Artificial neural network models of burst strength for thin-wall pipelines

Abstract

Burst strength is critical to pipeline design, operation, and integrity management. The Barlow formula with the ultimate tensile stress (UTS) was often used to estimate burst strength of line pipes. To consider the plastic flow effect of pipeline steels, an average shear stress yield criterion was proposed, and the associated Zhu-Leis solution of burst strength was obtained for defect-free pipelines in term of UTS and strain hardening exponent, n, of materials. The Zhu-Leis solution was validated by more than 100 burst tests for various pipeline steels. The Zhu-Leis solution, when normalized by the Barlow strength, is a function of strain hardening rate, n, only.

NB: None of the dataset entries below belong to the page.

Simulation summary

InGa4Sb5 (Cm) | HSE | calculated direct gap Eg,dir: 0.570 eV
Ga2Al4N3As3 (P3m1) | MACE-MPA-0 (machine-learned potential) (remark: without LO-TO splitting) | highest phonon wavenumber at q = 0 (without LO–TO splitting): 707 1/cm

SevenNet-0 (machine-learned potential) predicts that Ni3IrGe2Si2 (No. 107) (remark: doubtful: the cell and its end members may not have kept one structure) has an energy of mixing from Ni2GeSi and Ir2GeSi in the Pmm2 structure of -17.67 meV/atom.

## ZrCrIr₆ in P4/mmm, tetragonal
PBEsol+DMFT results
highest long-lived on-site d-electron moment in the paramagnetic (PM) phase: 0.860 μ_B
maximum instantaneous local moment of a d shell: 2.253 μ_B
quasiparticle mass renormalisation: 1.314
Calculations on uzonite (As4S5) with PBEsol+D3(BJ) (remark: doubtful: it includes the strain energy of another functional's geometry) yield a formation energy of -0.14 eV/atom.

Computed values

| crystal | symmetry | functional | bulk modulus B [GPa] |
|---|---|---|---|
| Mg19Zn8N18 | P31m, no. 157 | DFT-r2SCAN | 127 |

Simulation summary

Task: estimate the PET-OMat-S (machine-learned potential) result for CoNiGeSi (P4mm) (+3% biaxial strain in the (100) plane, other dimensions held).
Answer: strain energy 22.71 meV atom⁻¹ and mean in-plane stress σ∥ (positive = tensile) 9.240 GPa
Calculated properties

compound & space group & method & remark & result \\
\hline
La₃Sb₂Te & P3̄m1 & r²SCAN+SOC & - & ΔEf -1.68 eV atom⁻¹ \\
NiScMg & I4mm & optPBE-vdW & without LO-TO splitting & highest Γ-point phonon frequency 275 cm⁻¹ \\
{"compound": "Hf2CSi", "space_group": "Pmn2_1", "system": "(100) facet, 8.0 Å thick layer", "method": "PBEsol", "surface energy [J/m²]": 2.30}
{"compound": "HfWO4 (hafnium tungsten oxide)", "space_group": "P-1", "system": "(100) facet, 10.0 Å thick layer", "method": "LDA", "remark": "doubtful: it includes the strain energy of another functional's geometry", "surface energy [J/m²]": 2.35}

First-principles data

* Mn-Ga-Al compound Mn3Ga2Al [Cmmm]: r²SCAN volumetric mass density 6.54 g/cm³, decomposition energy (negative if stable) 0 meV per atom, atomisation energy per atom 3.43 eV atom⁻¹, DOS at EF 0.34 per eV per atom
DFT results

PBE0-D3(BJ)//ωB97X-D3(BJ) run on gas-phase dissociative electron attachment e⁻ + NbMe2 → NbMe⁻ + CH3 (remark: not checked against measurements; a ground state's spin is unsure) finished: 0 K thermochemical threshold energy = 2.24 eV
HSE run on α-Al₂O₃, C_O–N_O center, charge 0, spin 1/2, about C1 symmetry, nucleus: Al with 5 O at 1.86 to 2.02 Å and 1 C at 1.94 Å, 1.94 Å from the atom with the most spin (remark: the isotropic part lacks core polarization) finished: aluminum-27 A-tensor principal value closest to zero = -25.5 MHz, intermediate-magnitude principal component of A(²⁷Al) = -29.6 MHz, principal ²⁷Al hyperfine coupling of largest magnitude = -30.8 MHz
r2SCAN-D4/SMD//B3LYP-D4 with no outer waters run on aqueous conversion of [Ca(C6H4O2)(H2O)6] (capped octahedral, singlet, ligand bound by 1 phenolic O) to [Ca(C6H4O2)(H2O)5] (capped trigonal prismatic, singlet, ligand bound by 2 phenolic O), balanced by liquid water; ligand, in any protonation state: catecholate (remark: not checked against measurements) finished: ΔG° at 25 °C = 9.2 kJ/mol
GGA-PBEsol run on rhombohedral perovskite LaAlO₃, Cᵢ, most stable configuration on the diffusion path (remark: rough, as the host's stress is far from linear; a rival form or path lies close; depends on the cell's size; not checked against measurements) finished: algebraically smallest eigenvalue of Pij, the elastic dipole tensor, in the +4 charge state with EF at the valence-band edge (positive if the crystal expands) = 12.6 eV, intermediate principal value of the elastic dipole tensor (positive = expansive) for charge state +4, Fermi level at the VBM = 22.1 eV, maximum eigenvalue of the elastic dipole tensor Pij for q = +4 and EF = E_VBM (positive = expansive) = 41.9 eV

Computed values

PBE predicts that a thin (010)-oriented layer of IrNiSi2 (about 12 Å thick (on the ordered crystal's own axes), with Ru for the outermost Ir) has a calculated band gap Eg of 0.00 eV.
r2SCAN predicts that the CsCd4As3(11-20) surface (R-3m) (11.2 Å film) has a calculated band gap Eg of 0.22 eV.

First-principles data

At the r2SCAN+rVV10 level, Ba2PbHfO6 (P4/mmm) shows an electron effective mass of 0.21 electron masses.
At the mBJ level, disilicon dinitride oxide (No. 36) ((010) plane strained biaxially by +2.4%) shows an electron effective mass of 0.47 electron masses.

Computed values

r²SCAN run on ScGa7Al2O15 in #148 finished: enthalpy of formation = -2.46 eV/atom
r²SCAN run on NdPO4 (neodymium(III) phosphate) in #141 finished: mass per unit volume = 5.05 g/cm³, E_compound − E_competing phases = 19 meV atom⁻¹; vs lab value: NdPO4 (monazite, P21/c): density 5.43 g/cm³ (natural mineral, calculated from cell)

In contrast, experimental burst test data, when normalized by the Barlow strength, are a weak function of UTS and pipe diameter to thickness ratio D/t, in addition to be the function of n. Due to the difficulty of obtaining a closed-from solution using three-parameter regression, machine learning technology is adopted to develop alternative models of burst strength based on a large database of full-scale burst tests. In comparing to the regression, the machine learning method works well for both single and multiple parameters by introducing an artificial neural network (ANN), activation functions and learning algorithm for the network to learn from training data and then make predictions. Three ANN models were developed in this paper for predicting the burst strength of defect-free pipelines. Model 1 has one input variable and one hidden layer with three neurons; Model 2 has three input variables and one hidden layer with five neurons; and Model 3 has three input variables and two hidden layers with three neurons for the first hidden layer and two neurons for the second hidden layer. These three ANN models were then validated by the full-scale test data and evaluated through comparison with the Zhu-Leis solution and the linear regression results. On this basis, the best ANN model was recommended.